Looking for Aztlan
In Concert From There to Here
In his liner notes for In Concert From There to Here, percussionist Jerome Cooper writes, “I have traveled to Africa, Malaysia, India, Indonesia, Europe, and Mexico. In these cultures there are drummers who, once they get to a level in their art, can pursue a career as a soloist. This has not been the case in American music.” Cooper and Gustavo Aguilar seek to remedy this position through these two albums of extended percussive music.
The focus on both of the albums is composition. Both Cooper and Aguilar are well known improvisers. Here, they choose scores that allow plenty of loose interpretation. Aguilar chooses four compositions by John Bergamo (taken from Five Short Pieces for Marimba), along with ones from Phil Curtis, Jonathon Grasse, David Johnson, and Ernesto Diaz-Infante. The pieces range from short, meditative marimba pieces, to the fractured percussion/poetry hybrid of “Like a Zebra Towards the Island of Yesterday.”
Poetry is the theme that runs through the work; “Obra de la Tierra” uses the poem “El Resplandor de Ser” by Rosario Castallenos, while “Like A Zebra” incorporates “The Southern Cross” by Jose Juan Tablada into its structure. Aguilar is tapped into his roots, and presents Looking For Aztlan as a “journey metaphoric for the journey experienced by many Mexican-Americans.” He is a very capable player, and combines extended technique, with (what sounds like) traditional instrumental idioms.
Cooper, on the other hand, uses In Concert From Here to There to expand upon what we know as jazz. Cooper makes a strong case for expanding this most American of musics, however, his compostitions draw heavily traditional Indonesian music.
In Concert From There to Here takes its material from three concerts, two performed at The Roulette in NYC, and one from a show at The Knitting Factory. What is initially most disorienting about this CD is not the fact that it’s a solo percussion record, but that Cooper makes such extensive use of a drum machine. It quickly settles in that this isn’t going to be a flurry of chopsmanship, but a carefully considered bit of artifice. The metronomic beat of the drum machine prevents Cooper’s rhythms from becoming wild and fanciful, and keeps him well within the jazz idiom, even to the point of him playing “My Funny Valentine!” He tries his hand at the Mingus tune “Goodbye Pork Pie Hat,” and gives it an extended 11-minute interpretation. On both tunes, Cooper sounds like an entire jazz trio, through his use of drum machines, “tonal activator” chiramia (wind instrument of some sort), bass drum, hi-hat, and things percussive and melodic. His interpretation of “Goodbye Pork Pie Hat” doesn’t have the somber quality that Mingus’ version had, this has a stronger ethnic/folk character.

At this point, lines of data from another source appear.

{"compound": "HfPtO4", "space_group": "No. 109", "method": "TM", "atomic volume [Å^3/atom]": 11.8}
{"compound": "Hf3Co4Ge4", "space_group": "Immm", "method": "r2SCAN", "lattice parameter a [Å]": 3.793, "lattice constant b [Å]": 6.575, "lattice parameter c [Å]": 12.78, "mass density [g/cm^3]": 11.06, "mean NN distance [Å]": 2.463}
{"compound": "BaSr2Cd3O6", "space_group": "No. 5", "method": "PBEsol", "computed direct band gap [eV]": 1.513}
{"compound": "BaTeBr", "space_group": "No. 71", "method": "PBEsol", "remark": "doubtful", "harmonic average of the effective mass of holes over crystal directions [m0]": 0.913}
{"compound": "SnC2N2O2", "space_group": "P-1", "method": "LAK", "electron effective mass [m0]": 0.97}
{"compound": "WCu7", "space_group": "No. 225", "method": "PBEsol", "Poisson's ratio (Voigt–Reuss–Hill average)": 0.351, "polycrystalline P-wave velocity [km/s]": 4.901, "polycrystalline transverse sound velocity [km/s]": 2.349, "θ_D from elastic constants [K]": 342.3}
{"compound": "monoclinic HfO2", "space_group": "No. 14", "system": "under +1.5% shear between [010] and [001]", "lab value": "HfO2 (monoclinic, P21/c): refractive index = 1.89 (film, at 630 nm, sputtered 180 min, 780 nm thick, spectrophotometry)", "method": "HSE06+BSE", "refractive index at 589 nm including excitonic effects": 2.221}
{"compound": "Mn5In2Al", "space_group": "No. 139", "method": "rVV10", "remark": "without LO-TO splitting", "highest phonon wavenumber at q = 0 (without LO–TO splitting) [1/cm]": 350}
{"compound": "CaSnCl6", "space_group": "No. 148", "method": "PBEsol", "bulk modulus [GPa]": 21}
{"compound": "VWFe4", "space_group": "F-43m", "method": "PET-OMat-S (machine-learned potential)", "atomic volume [Å^3/atom]": 12.1}
{"compound": "Mn2Ir", "space_group": "No. 12", "method": "PET-OMat-S (machine-learned potential)", "atomic volume [Å^3/atom]": 11.9}
{"compound": "MgTaCu4", "space_group": "F-43m", "system": "+1.5% biaxial strain in the (001) plane, other dimensions held", "method": "r2SCAN", "density of states within about 0.2 eV of the Fermi energy [states/eV per atom]": 0.645, "ΔE vs. the undeformed cell [meV per atom]": 5.692, "direction-averaged in-plane stress σ_ip (positive for tension) [GPa]": 4.625}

Of the two Indonesian influenced pieces, “Bantul” and “The Indonesian,” Cooper’s playing on “Bantul” sounds like an entire gamelan orchestra compressed into one percussionist. “The Indonesian” is a more conventionally structured jazz song, skewed in feel. The two other pieces are structured improvisations, and while very, very expressive and creative, don’t have the cultural reference points that make the two jazz tunes and two Indonesian-influenced pieces so riveting.
Both Looking For Aztlan and In Concert From There to Here give me a profound respect for solo percussionists. These two artists utilize the range of tonal color of percussion to diverse and challenging ends.